The biggest difference between NFL Commissioner Roger Goodell and his peers arises from the fact that, in our view, Goodell hasn’t forgotten what it’s like to be a fan of the sport he runs. And so he thinks and communicates like a fan, especially when talking to other fans.
After he finished calling out draft picks on Friday night from the stage at Radio City Music Hall, he held court for an extended period of time with a throng of fans near the ESPN broadcast platform. On Saturday, Goodell talked to a group of fans at the draft who won a chance for a sit-down with the Commish, and he spoke about the issue of rookie pay in a manner that surely will resonate with everyone who hears his words.
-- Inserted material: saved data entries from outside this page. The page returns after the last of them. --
Computed values

With PET-MAD corrected by r2SCAN, by classical dynamics at 300 K, we obtain for CaHgZn2O4 (space group I-42m) (temperature: 1600) a linear thermal expansion coefficient at 300 K from molecular dynamics with a DFT-corrected potential of 6.0 ppm/K.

Computed values

Task: estimate the r2SCAN+rVV10 result for trechmannite (AgAsS₂) (temperature: 300).
Answer: lattice thermal conductivity in its best direction at 300 K by the Boltzmann equation in r2SCAN 0.66 W/(m K), mean lattice thermal conductivity with one isotope of each element at 300 K by the Boltzmann equation in r2SCAN 0.64 W/(m K), share of the heat-carrying phonons' scattering that is by four-phonon collisions at 300 K by the Boltzmann equation in r2SCAN 15.9 %, free path beyond which half of the heat is carried at 300 K by the Boltzmann equation in r2SCAN 22.9 nm, lattice thermal conductivity along a at 300 K by the Boltzmann equation in r2SCAN 0.66 W/(m K) and lattice thermal conductivity along b at 300 K by the Boltzmann equation in r2SCAN 0.66 W/(m K)

Q: What does Boltzmann equation in PET-MAD, on a structure that the potential relaxed and DFT didn't give for ReAlGe in I4mm (temperature: 300)?
A: The share of the lattice thermal conductivity that is tunnelling between modes at 300 K by the Boltzmann equation in a learned potential is 0.26 %, the share of the heat-carrying phonons' scattering that is by four-phonon collisions at 300 K by the Boltzmann equation in a learned potential is 4.5 %, the free path beyond which half of the heat is carried at 300 K by the Boltzmann equation in a learned potential is 56.5 nm, the lattice thermal conductivity along a at 300 K by the Boltzmann equation in a learned potential is 20.65 W/(m K), the lattice thermal conductivity along b at 300 K by the Boltzmann equation in a learned potential is 20.65 W/(m K) and the lattice thermal conductivity along c at 300 K by the Boltzmann equation in a learned potential is 20.29 W/(m K).

Q: What does DFT (r2SCAN) give for perovskite yttrium scandate?
A: The shear modulus is 89 GPa and the Young's modulus is 230 GPa.

Q: What does DFT (r2SCAN) give for tetragonal Ag₂HgS₄Sn in I4̄2m?
A: The theoretical band gap is 0.30 eV.
Experimentally, Ag2HgS4Sn (orthorhombic) has a band gap of 1.38 eV (298 K).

YFeC2 (Cc) / DFT (r2SCAN) / mean Bader charge (Y): 1.84 e / mean Bader charge (Fe): 0.34 e / mean Bader charge (C): -1.09 e
ZnTeO4 (Pnc2) / DFT (r2SCAN) / mean Bader charge (Zn): 1.45 e / mean Bader charge (Te): 3.42 e / mean Bader charge (O): -1.22 e
Ba(OH)Cl·2H2O (P4/nmm) / r²SCAN+rVV10 / mean Bader charge (Ba): 1.64 e / mean Bader charge (O): -1.31 e / mean Bader charge (H): 0.62 e / mean Bader charge (Cl): -0.81 e
CaMg6Zr (P4/mmm) / DFT (r2SCAN) / mean Bader charge (Ca): 1.17 e / mean Bader charge (Mg): 0.43 e / mean Bader charge (Zr): -3.77 e
Cs2KSc3F12 (R-3m) / DFT (r2SCAN) / mean Bader charge (Cs): 0.94 e / mean Bader charge (K): 0.91 e / mean Bader charge (Sc): 2.25 e / mean Bader charge (F): -0.79 e
Mn2CoRh9 (P4/mmm) / DFT (r2SCAN) / mean Bader charge (Mn): 0.92 e / mean Bader charge (Co): 0.51 e / mean Bader charge (Rh): -0.26 e
Y2CoIr3 (R-3m) / DFT (r2SCAN) / mean Bader charge (Y): 1.68 e / mean Bader charge (Co): 0.06 e / mean Bader charge (Ir): -1.14 e
Sr2PdAuP2 (P-6m2) / DFT (r2SCAN) / mean Bader charge (Sr): 1.45 e / mean Bader charge (Pd): -0.56 e / mean Bader charge (Au): -0.62 e / mean Bader charge (P): -0.87 e
α-CsCl (Pm-3m) / r²SCAN+rVV10 / mean Bader charge (Cs): 0.85 e / mean Bader charge (Cl): -0.85 e
Mg31NiO32 (Pm-3m) / r²SCAN+U / mean Bader charge (Mg): 1.74 e / mean Bader charge (Ni): 1.25 e / mean Bader charge (O): -1.73 e
La6CoIn2Ga (R-3) / DFT (r2SCAN) / mean Bader charge (La): 0.87 e / mean Bader charge (Co): -1.16 e / mean Bader charge (In): -1.32 e / mean Bader charge (Ga): -1.41 e
AgBiVO5 (C2/c) / DFT (r2SCAN) / mean Bader charge (Ag): 0.74 e / mean Bader charge (Bi): 2.35 e / mean Bader charge (V): 2.25 e / mean Bader charge (O): -1.07 e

{"compound": "HfZrN2", "space_group": "P4/nmm", "method": "DFT (PBEsol)", "DOS near E_F (about ±0.4 eV) [states/eV per atom]": 0.313}
{"compound": "hexagonal dimanganese phosphide", "space_group": "P6̄2m", "system": "point defect As_P (site 2 of 2), As doping level: 16.7%", "method": "PW91", "DOS near E_F (about ±0.4 eV) [states/eV per atom]": 0.873, "spin polarisation of the electronic states near the Fermi level [%]": 17.92, "total spin magnetic moment of the cell [Bohr magnetons]": 23.8, "highest spin magnetic moment among all atomic sites [Bohr magnetons]": 2.906}
{"compound": "TiCrC2", "space_group": "R-3m", "method": "BLYP", "DOS near E_F (about ±0.2 eV) [states/eV per atom]": 0.538, "mean Fermi speed [10⁵ m/s]": 2.653}
{"compound": "germanium(IV) sulfide", "system": "nanosheet", "method": "HSE06 hybrid DFT", "ionization potential (IP) [eV]": 6.43}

At the DD-PBE0 on HSE06 geometries level, the La_Hf defect in ordered Hf₀.₅Zr₀.₅O₂ [Pc] (polar orthorhombic phase, Hf and Zr in alternate (001) planes, charge +2, spin 3/2, about C1 symmetry, nucleus: O with 1 O at 2.08 Å, 2 Hf at 2.19 to 2.26 Å and 2 Zr at 2.22 to 2.34 Å, 6.34 Å from the atom with the most spin) (remark: a lower, rearranged state exists; the defect's images may have set the spin's place) shows a Fermi contact hyperfine coupling a_iso of ¹⁷O of -21.8 MHz, an anisotropic part b of the ¹⁷O hyperfine interaction (A∥ = a_iso + 2b) of -21.8 MHz, a ¹⁷O NQCC of -6.31 MHz and a ∫(ρ↑ − ρ↓) dV over the atom's Voronoi cell of 0.399 electrons.
According to r2SCAN on HSE06 geometries, the (F_O + V_O) complex in baddeleyite-type HfO₂ (charge -2, spin 1/2, on the O site with 4 Hf at a mean 2.20 Å and the O site with 3 Hf at a mean 2.08 Å, about C1 symmetry, nucleus: O with 3 Hf at 2.02 to 2.11 Å, 3.63 Å from the atom with the most spin) (remark: in a test radical the isotropic part was over 25% off the all-electron value) has a Fermi contact hyperfine coupling a_iso of ¹⁷O of -8.50 MHz and an anisotropic part b of the ¹⁷O hyperfine interaction (A∥ = a_iso + 2b) of -2.08 MHz.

Crystal & Space group & Case & Functional & Remark & Result \\
\hline
monoclinic hafnium oxide & - & complex of F on the O site and Al on the Hf site, charge +1, spin 1/2, on the O site with 3 Hf at a mean 2.08 Å, about C1 symmetry, nucleus: Hf with 7 O at 2.04 to 2.21 Å, 2.21 Å from the atom with the most spin & r2SCAN on HSE06 geometries & a lower, rearranged state exists & spin density integrated over the atom's Voronoi cell -0.010 electrons \\
C6* (chain) → CCCC* + C2* on Rh(111) & - & chain-C6: a chain of bare carbon atoms & harmonic transition-state theory on RPBE//rev-vdW-DF2 & - & log10(k$_f$/s⁻¹) at 200 °C -4.8; log10(k$_f$/s⁻¹) at 300 °C -1.8; log10(k$_f$/s⁻¹) at 400 °C 0.3; lg(k$_{rev}$/s⁻¹) at 300 °C, site-normalised, unit coverages 1.7 \\
BAs & F-43m & in shear on (111) along [11-2], other stresses relaxed & DFT-PBEsol & - & true (Cauchy) shear stress when sheared by 42% 18.4 GPa; true (Cauchy) shear stress when sheared by 45.5% 18.4 GPa; true (Cauchy) shear stress when sheared by 49% 18.5 GPa; true (Cauchy) shear stress when sheared by 52.5% 18.3 GPa; true (Cauchy) shear stress when sheared by 56% 18.0 GPa \\
quartz (silica) & #154 & complex of a vacancy on the O sublattice and C on the Si site, energetically preferred configuration in each charge state & DFT-HSE06 & the supercell may bias an open shell's anisotropy; depends on the cell's size; not checked against measurements & Fermi level above E$_V$ at which the stable charge state changes between -1 and -2, for a hydrostatic volume change of -1.5% 7.477 eV; Fermi level above E$_V$ at which the stable charge state changes between -1 and -2, for a hydrostatic volume change of +1.5% 7.353 eV; ε(-1/-2) − E$_{VBM}$ at -2% biaxial (001) strain 7.423 eV; ε(-1/-2) − E$_{VBM}$ at +2% biaxial (001) strain 7.340 eV; thermodynamic transition level (-1/-2) relative to the valence band maximum, uniaxial stress along [100] giving -1% strain, energetically preferred orientation 7.423 eV; thermodynamic transition level (-1/-2) relative to the valence band maximum, uniaxial stress along [100] giving +1% strain, energetically preferred orientation 7.443 eV \\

Calculated properties

With MACE-MPA-0+D3(BJ) (machine-learned potential), we obtain for Pb2HfTiO6 (space group Fm-3m) a lowest optical phonon at the zone centre (negative if imaginary) of -129.6 cm⁻¹.
With HSE, we obtain for LaCu5 (space group F-43m) a lowest optical phonon at the zone centre (negative if imaginary) of 84.73 cm⁻¹.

Calculated properties

A surface Al atom (bonded to 4 N, and to Ga of the adsorbate; 1.0 Å below the adsorbate-free surface's top heavy atom) beside reacted GaMe3 (split into CH3Ga (on Al and N) and 2 × CH3 (on Al)) on clean AlN(10-10) surface (θ = 1.08 nm⁻²) was studied in r²SCAN+rVV10 (remark: other products may be lower), where its shortest Al–N bond length equals 1.82 Å, its largest bonded Al–N distance equals 1.89 Å and its r(Al_surf–Ga_ads) equals 2.49 Å.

Except the rookies and their agents.
“I love [Rams quarterback] Sam Bradford, and I hope he’s great, but he
probably made somewhere between $40 and $45 million the night before
last,” Goodell said. “He has not even hit
the field yet and that’s a guaranteed contract. So if Sam Bradford
can’t play, what good does that do any other NFL player? As much as I
like these young rookies, and I do think they’re terrific, it’s crazy
to give someone who hasn’t proven themselves on the NFL field $45
“I think over these three days, we will give $600 million in
guaranteed money to these rookies that you’re hearing their names. $600
million. And if let’s just say half of them don’t make it and the money
is equivalent to this, that’s $300 million out the door. It doesn’t go
to veterans, it doesn’t go to owners. It goes to somebody who couldn’t
play the game. That’s wasting money.”
He’s right. Now that the draft is over, we can focus on the fact that history tells us roughly half of the players picked will indeed be busts. And so roughly half of them won’t live up to the huge contracts those taken at the top of the process will receive.
It’s an issue on which the NFL and the union appear to now agree, and a deal likely would be reached on this point if/when a consensus can be established as to the broader issue of pay and benefits for all players. Still, there’s a strong sense in league circles that 2010 will be the last year of the “free money” — and any rookies who don’t like what they’re offered in the coming months and who contemplate sitting out the year and re-entering the draft should keep that in mind.